Point charges + 4q, -q and +4q are kept on the X-axis at points x = 0, x = a and x = 2a respectively,Then What will happen?

  1. Only - q is in stable equilibrium
  2. None of the charges is in equilibrium
  3. All the charges are in unstable equilibrium
  4. All the charges are in stable equilibrium.

1 Answer
Feb 25, 2018

#3.#

Explanation:

Let's see what is the force acting on charge #-q#, it is #(-k 4q^2)/a^2# by both the #4q# charges but on opposite direction,so #-q# is at equilibrium.
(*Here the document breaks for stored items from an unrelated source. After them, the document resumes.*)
DFT results

1. gamma-TaNO, +2.25% uniaxial strain along [010]: HSE06@PBE computed band gap 3.3 eV [experiment: unstrained TaNO (C2/m): band gap = 2.03 eV (powder, optical)]
2. Y2PtPdBi2 (R3m, No. 160): GGA-PBE (remark: doubtful: so small a gap may close between the k-points) computed band gap 0.0 eV
3. BiIn2SbTe6, sheet, -2% uniaxial strain along a shortest lattice vector: HSEsol (remark: doubtful: the step to a band edge, which was taken from another method's bands, may not hold here) computed band gap 0.5 eV
4. T2-MgAl2C2 (P-3m1, No. 164): GW (G0W0@PBE) computed band gap 2.4 eV
5. In2AlP2Sb (Imm2, No. 44): GGA-PBE computed band gap 0.3 eV
6. HfTiMo2 (P2/m), at 3 GPa: BLYP computed band gap 0.0 eV
7. Cd4SeTe3 (P-4m2), on the lattice of Hg4SeTe3: HSE03 computed band gap 1.2 eV
8. Zr2PbSi3 (C2/m): WC computed band gap 0.0 eV
9. Ga4P2AsSb (Cm): GW (G0W0@PBE) computed band gap 0.8 eV
10. rutile GeO2: PBE0 computed band gap 4.3 eV [experiment: band gap = 4.6 eV (rutile, single crystal, spectroscopic ellipsometry)]
11. YSc2In2N5 (R-3m, No. 166), +1% uniaxial strain along [1-100]: GGA-PBEsol computed band gap 1.3 eV
12. NiCu5 (C2/m, No. 12), -2.25% biaxial strain in the (001) plane: LDA computed band gap 0.0 eV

Again, on each of #=4q# charge,force acting is #+k (16q^2)/(2a)^2 - k((4q^2)/a^2)=k(4q^2)/a^2 - k(4q^2)/a^2=0#

So,they are at equlibrium as well,

Now,if we move charge #-q# a bit to either side,due to decreased distance,the side on to which we pushed,the force acting on that direction will increase (as #F prop 1/r^2#),so the charge #-q# will start moving towards that charge as on moving further towards it,the force will increase,so #-q# is in unstable equilibrium.

Now,doing the same thing, for #4q#,we can clearly call it is as well in unstable equilibrium,as the magnitude of the two other charges are different,it was made stable by balancing the charge inequality with similar inequality of distance between them.